2. The belief being, conscious rationality is our supreme intelligence doing all that hard thinking.
3. But the role of some inner creative beast in influencing thought has been a debate before Socrates.
4. Empedocles, a pre-Socratic philosopher, brought a tradition of incubation; a creative healing process.
5. Dionysus was made the Greek god who enabled creativity via escape; from the confines of our selves.
6. For Socrates, a sort of inner madness was a divine form that worked up creativity, imagination and wits.
7. Aristotle thought creativity came from black bile, a body fluid he also linked to melancholy and depression.
8. The roman poet Virgil brought about the concept that creativity comes from abandoning conscious striving.
9. Medieval monks found a model for creative thinking on the interplay between rumination and concentration.
10. The model reflects the process of thinkers from saints to playwrights, poets to scientists, dancers to artists.

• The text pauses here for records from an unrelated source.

F3 0.00597 0.00163 0.01133
F4 -0.00082 0.00115 0.00032
F5 0.00010 -0.00102 -0.00019
F6 0.00108 0.00017 -0.00045
F7 0.00507 -0.00106 -0.00102
F8 -0.00056 0.00523 0.00263
F9 0.00495 0.00616 -0.00696
F10 0.00031 0.00183 0.00049
F11 -0.00064 -0.00159 0.00042
F12 0.00124 -0.00068 -0.00071
F13 0.00081 0.00376 0.00020
F14 -0.00010 0.00145 -0.00102
F15 0.00017 -0.00048 -0.00010
F16 -0.00027 -0.00087 0.00060
F17 0.00057 0.00031 -0.00013
F18 0.00073 -0.00066 0.00142
F19 -0.00021 0.00002 -0.00103
F20 -0.00013 -0.00074 -0.00004
F21 0.00156 0.00246 -0.00068
F22 0.00003 -0.00184 0.00189
F23 0.00016 -0.00148 -0.00091
F24 0.03474 -0.00540 -0.00108
F25 0.00396 0.00254 -0.00068
F26 -0.00085 -0.00216 0.00085
F27 -0.11621 -0.07964 -0.00887
F28 0.00004 0.00151 0.00087
Mg1 -0.00082 0.00183 0.00013
Mg2 0.00029 0.00019 0.00036
Mg3 0.00052 -0.00258 -0.00126
Mg4 -0.00268 -0.00080 -0.00012
Mg5 0.00220 0.00159 -0.00281
Mg6 -0.00024 -0.00129 0.00050
Mg7 0.03502 0.02179 0.00846
Mg8 0.00139 -0.00238 0.00038
Mg9 0.00061 0.00293 0.00090
Mg10 -0.00107 -0.00038 -0.00036
Sn1 0.00081 -0.00058 0.00435
Sn2 -0.00130 0.00106 0.00019
Sn3 0.03385 0.05159 -0.01392
Sn4 -0.00135 -0.00438 -0.00165
Sn5 0.00190 0.00840 0.00073
Sn6 0.00118 -0.00272 -0.00293
Sn7 -0.00169 -0.00229 0.00337
Sn8 -0.00106 -0.00150 0.00211

F27 moved by -0.01500 -0.00001 -0.00002
O1 -0.00233 0.00248 -0.00527
O2 0.00063 -0.00296 -0.00644
O3 -0.00466 -0.00296 -0.00473
O4 0.00226 0.00407 -0.00160
F1 0.00076 -0.00049 -0.00036
F2 -0.00031 -0.00091 -0.00054
F3 -0.00641 -0.00097 -0.01179
F4 0.00031 -0.00180 0.00072
F5 0.00032 -0.00031 -0.00055
F6 0.00104 -0.00008 -0.00021
F7 -0.00385 0.00160 0.00138
F8 0.00173 -0.00632 -0.00252
F9 -0.00349 -0.00702 0.00708
F10 0.00102 0.00134 0.00115
F11 0.00065 0.00096 0.00076
F12 0.00114 -0.00107 -0.00112
F13 -0.00093 -0.00311 -0.00190
F14 -0.00007 -0.00029 0.00035
F15 0.00026 -0.00036 -0.00016
F16 -0.00033 -0.00048 0.00045
F17 0.00061 -0.00059 -0.00004
F18 -0.00033 0.00044 -0.00144
F19 -0.00012 -0.00002 0.00081
F20 -0.00007 0.00130 -0.00011
F21 0.00158 0.00211 -0.00096
F22 -0.00087 -0.00063 0.00084
F23 -0.00009 0.00050 -0.00009
F24 -0.03493 0.00532 0.00122
F25 0.00436 0.00256 -0.00143
F26 -0.00049 -0.00262 0.00054
F27 0.11801 0.08003 0.01184
F28 0.00078 -0.00262 0.00044
Mg1 0.00028 -0.00090 -0.00052
Mg2 -0.00032 0.00025 -0.00097
Mg3 -0.00032 0.00256 0.00161
Mg4 0.00245 0.00039 0.00142
Mg5 -0.00160 -0.00191 0.00303
Mg6 0.00009 0.00138 -0.00071
Mg7 -0.03900 -0.02638 -0.01041
Mg8 -0.00156 0.00452 -0.00136
Mg9 0.00070 0.00233 0.00182
Mg10 -0.00098 -0.00029 -0.00026
Sn1 0.00066 -0.00038 0.00520
Sn2 -0.00156 0.00180 0.00112
Sn3 -0.03033 -0.04886 0.01264
Sn4 -0.00082 0.00377 0.00298
Sn5 0.00012 -0.00386 -0.00129
Sn6 0.00194 0.00026 0.00335
Sn7 -0.00288 0.00399 -0.00210
Sn8 -0.00303 -0.00579 -0.00184

F27 moved by 0.00006 0.01500 -0.00001
O1 -0.00082 0.00060 0.00573
O2 -0.00209 0.00638 0.01349
O3 -0.00478 -0.00161 -0.00612
O4 0.00244 0.00450 -0.00225
F1 -0.00021 -0.00040 0.00204
F2 0.00023 0.00193 0.00116
F3 0.00289 -0.00324 0.00587
F4 -0.00122 0.00326 0.00073
F5 0.00006 -0.00136 -0.00002
F6 0.00103 0.00046 -0.00053
F7 -0.00241 0.00359 0.00319
F8 0.00222 0.01329 0.00738
F9 0.00641 0.00705 -0.00935
F10 -0.00118 0.00537 -0.00509
F11 -0.00023 -0.00049 0.00164
F12 0.00112 0.00010 -0.00049
F13 0.00337 0.00899 0.00178
F14 -0.00014 0.00311 -0.00223
F15 0.00020 -0.00046 0.00002
F16 -0.00031 -0.00104 0.00071
F17 0.00064 0.00096 -0.00007
F18 0.00050 -0.00104 0.00134
F19 -0.00028 0.00022 -0.00161
F20 -0.00010 -0.00102 -0.00054
F21 0.00177 0.00175 -0.00048
F22 -0.00050 -0.00241 0.00286
F23 -0.00080 -0.00390 -0.00008
F24 0.00514 -0.01255 0.00109
F25 0.00440 0.00193 -0.00186
F26 -0.00083 -0.00143 0.00126
F27 -0.08228 -0.13160 -0.00052
F28 -0.00167 0.00527 0.00104
Mg1 -0.00041 0.00275 0.00041
Mg2 0.00020 -0.00040 0.00101
Mg3 0.00035 -0.00525 -0.00394
Mg4 -0.00024 0.00102 -0.00438
Mg5 0.00096 0.00323 -0.00283
Mg6 0.00004 -0.00302 0.00048
Mg7 0.01350 0.01988 0.00444
Mg8 0.00293 -0.01318 0.00100
Mg9 0.00086 0.00382 0.00061
Mg10 -0.00095 -0.00098 -0.00095
Sn1 0.00046 0.00111 0.00523
Sn2 -0.00174 -0.00015 0.00080
Sn3 0.05013 0.10021 -0.02000
Sn4 0.00006 -0.01024 -0.00385
Sn5 0.00343 0.01007 -0.00480
Sn6 0.00020 -0.00616 -0.00627
Sn7 -0.00151 -0.00587 0.00442
Sn8 -0.00089 -0.00303 0.00854

F27 moved by -0.00006 -0.01500 0.00001
O1 -0.00238 0.00248 -0.00794
O2 -0.00295 -0.01048 -0.01375
O3 -0.00300 -0.00618 -0.00245
O4 0.00055 0.00308 -0.00106
F1 0.00043 -0.00005 -0.00155
F2 -0.00020 -0.00158 -0.00151
F3 -0.00323 0.00401 -0.00602
F4 0.00074 -0.00391 0.00029
F5 0.00036 0.00003 -0.00071
F6 0.00109 -0.00037 -0.00014
F7 0.00370 -0.00294 -0.00284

11. Thomas Aquinas used to pray immediately after sleeps, to draw out what to write/dictate the following day.
12. Shakespeare found drama in the space between unconscious imagination and consciously controlled artistry.
13. John Milton drew out so much magic from his incubation chamber that he christened it the 'faculty of fancy.'
14. Thomas Edison slept holding steel balls, and scribbled ideas immediately when awaken by the dropping balls.
15. The dancer Ghislaine Boddington took naps in her studio and danced immediately on waking up to feel them.
16. The painter Max Ernst called incubation a chance encounter of remote realities on a place unfit for neither.
17. The social psychologist Graham Wallas famously articulated the four phases of the creative process in 1926.
18. He called stage one preparation; the initial phase marked by part-research, part-entering the frame of mind.
19. He called stage two incubation; the phase of unconscious processing, between rumination and concentration.
20. He called stage three illumination; here the train of association ends, preceded by several unsuccessful trains.
21. He called stage four verification; this is the phase where the idea is finally validated and given shape/form to.
22. Wallas recognised what creative thinkers knew; that unconscious incubation is the mother chamber of thought.
23. It's useful to recognise, as noted by the psychologist Julian Jaynes, that consciousness is not the seat of reason.
24. Or that, as noted by the cognitive psychologist John Kilhlstrom, consciousness isn't needed for complex thinking.
25. But that thoughts, from reasoning to complex/creative thinking, are constructed in the chamber of unconscious.
26. Which the mind scientist Guy Claxton describes is the mind inside the mind that's off limits to conscious observers.